What is required>
From the line below that contains "r²SCAN run on LaAlO3" to the line that contains "r²SCAN run on Ag2CdSnSeS3", repeat every line exactly, both ends included, and nothing else.
[[ Supplied records open ]]
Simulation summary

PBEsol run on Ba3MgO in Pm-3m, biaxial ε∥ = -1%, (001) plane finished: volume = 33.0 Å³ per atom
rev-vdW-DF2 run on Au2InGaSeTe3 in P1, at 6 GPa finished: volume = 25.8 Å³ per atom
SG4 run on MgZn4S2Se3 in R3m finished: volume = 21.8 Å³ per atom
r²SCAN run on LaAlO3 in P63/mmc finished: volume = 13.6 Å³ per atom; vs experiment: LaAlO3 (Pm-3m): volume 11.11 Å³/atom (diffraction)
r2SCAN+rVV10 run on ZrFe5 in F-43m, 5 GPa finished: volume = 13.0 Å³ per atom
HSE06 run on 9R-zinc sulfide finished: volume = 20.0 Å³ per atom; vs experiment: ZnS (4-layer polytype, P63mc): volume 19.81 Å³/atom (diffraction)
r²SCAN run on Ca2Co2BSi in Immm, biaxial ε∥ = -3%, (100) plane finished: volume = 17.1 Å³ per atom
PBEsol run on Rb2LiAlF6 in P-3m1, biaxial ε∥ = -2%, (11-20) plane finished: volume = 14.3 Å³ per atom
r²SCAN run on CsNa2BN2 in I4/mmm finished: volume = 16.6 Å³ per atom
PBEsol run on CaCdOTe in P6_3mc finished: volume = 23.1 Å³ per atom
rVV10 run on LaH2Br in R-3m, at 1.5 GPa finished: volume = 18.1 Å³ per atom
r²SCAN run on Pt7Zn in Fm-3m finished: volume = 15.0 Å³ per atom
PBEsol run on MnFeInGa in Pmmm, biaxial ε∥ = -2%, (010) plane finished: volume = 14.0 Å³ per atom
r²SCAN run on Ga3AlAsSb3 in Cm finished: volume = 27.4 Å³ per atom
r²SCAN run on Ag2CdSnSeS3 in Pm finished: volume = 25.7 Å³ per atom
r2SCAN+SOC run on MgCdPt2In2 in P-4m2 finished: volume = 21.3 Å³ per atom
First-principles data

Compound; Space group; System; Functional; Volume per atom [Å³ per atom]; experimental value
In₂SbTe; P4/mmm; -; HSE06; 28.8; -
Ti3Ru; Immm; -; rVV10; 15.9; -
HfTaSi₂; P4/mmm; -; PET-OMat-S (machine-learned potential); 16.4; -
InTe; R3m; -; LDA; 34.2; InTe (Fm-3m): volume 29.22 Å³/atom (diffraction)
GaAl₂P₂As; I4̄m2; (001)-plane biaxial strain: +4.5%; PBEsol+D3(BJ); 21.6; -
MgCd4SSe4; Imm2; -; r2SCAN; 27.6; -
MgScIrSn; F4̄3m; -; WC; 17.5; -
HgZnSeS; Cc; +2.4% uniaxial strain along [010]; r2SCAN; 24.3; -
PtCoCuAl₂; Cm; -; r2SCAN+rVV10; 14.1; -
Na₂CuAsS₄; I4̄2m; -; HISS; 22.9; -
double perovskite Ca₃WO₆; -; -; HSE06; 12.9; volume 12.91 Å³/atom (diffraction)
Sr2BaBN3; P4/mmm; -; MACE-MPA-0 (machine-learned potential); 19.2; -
[[ Supplied records closed ]]
Your solution>
r²SCAN run on LaAlO3 in P63/mmc finished: volume = 13.6 Å³ per atom; vs experiment: LaAlO3 (Pm-3m): volume 11.11 Å³/atom (diffraction)
r2SCAN+rVV10 run on ZrFe5 in F-43m, 5 GPa finished: volume = 13.0 Å³ per atom
HSE06 run on 9R-zinc sulfide finished: volume = 20.0 Å³ per atom; vs experiment: ZnS (4-layer polytype, P63mc): volume 19.81 Å³/atom (diffraction)
r²SCAN run on Ca2Co2BSi in Immm, biaxial ε∥ = -3%, (100) plane finished: volume = 17.1 Å³ per atom
PBEsol run on Rb2LiAlF6 in P-3m1, biaxial ε∥ = -2%, (11-20) plane finished: volume = 14.3 Å³ per atom
r²SCAN run on CsNa2BN2 in I4/mmm finished: volume = 16.6 Å³ per atom
PBEsol run on CaCdOTe in P6_3mc finished: volume = 23.1 Å³ per atom
rVV10 run on LaH2Br in R-3m, at 1.5 GPa finished: volume = 18.1 Å³ per atom
r²SCAN run on Pt7Zn in Fm-3m finished: volume = 15.0 Å³ per atom
PBEsol run on MnFeInGa in Pmmm, biaxial ε∥ = -2%, (010) plane finished: volume = 14.0 Å³ per atom
r²SCAN run on Ga3AlAsSb3 in Cm finished: volume = 27.4 Å³ per atom
r²SCAN run on Ag2CdSnSeS3 in Pm finished: volume = 25.7 Å³ per atom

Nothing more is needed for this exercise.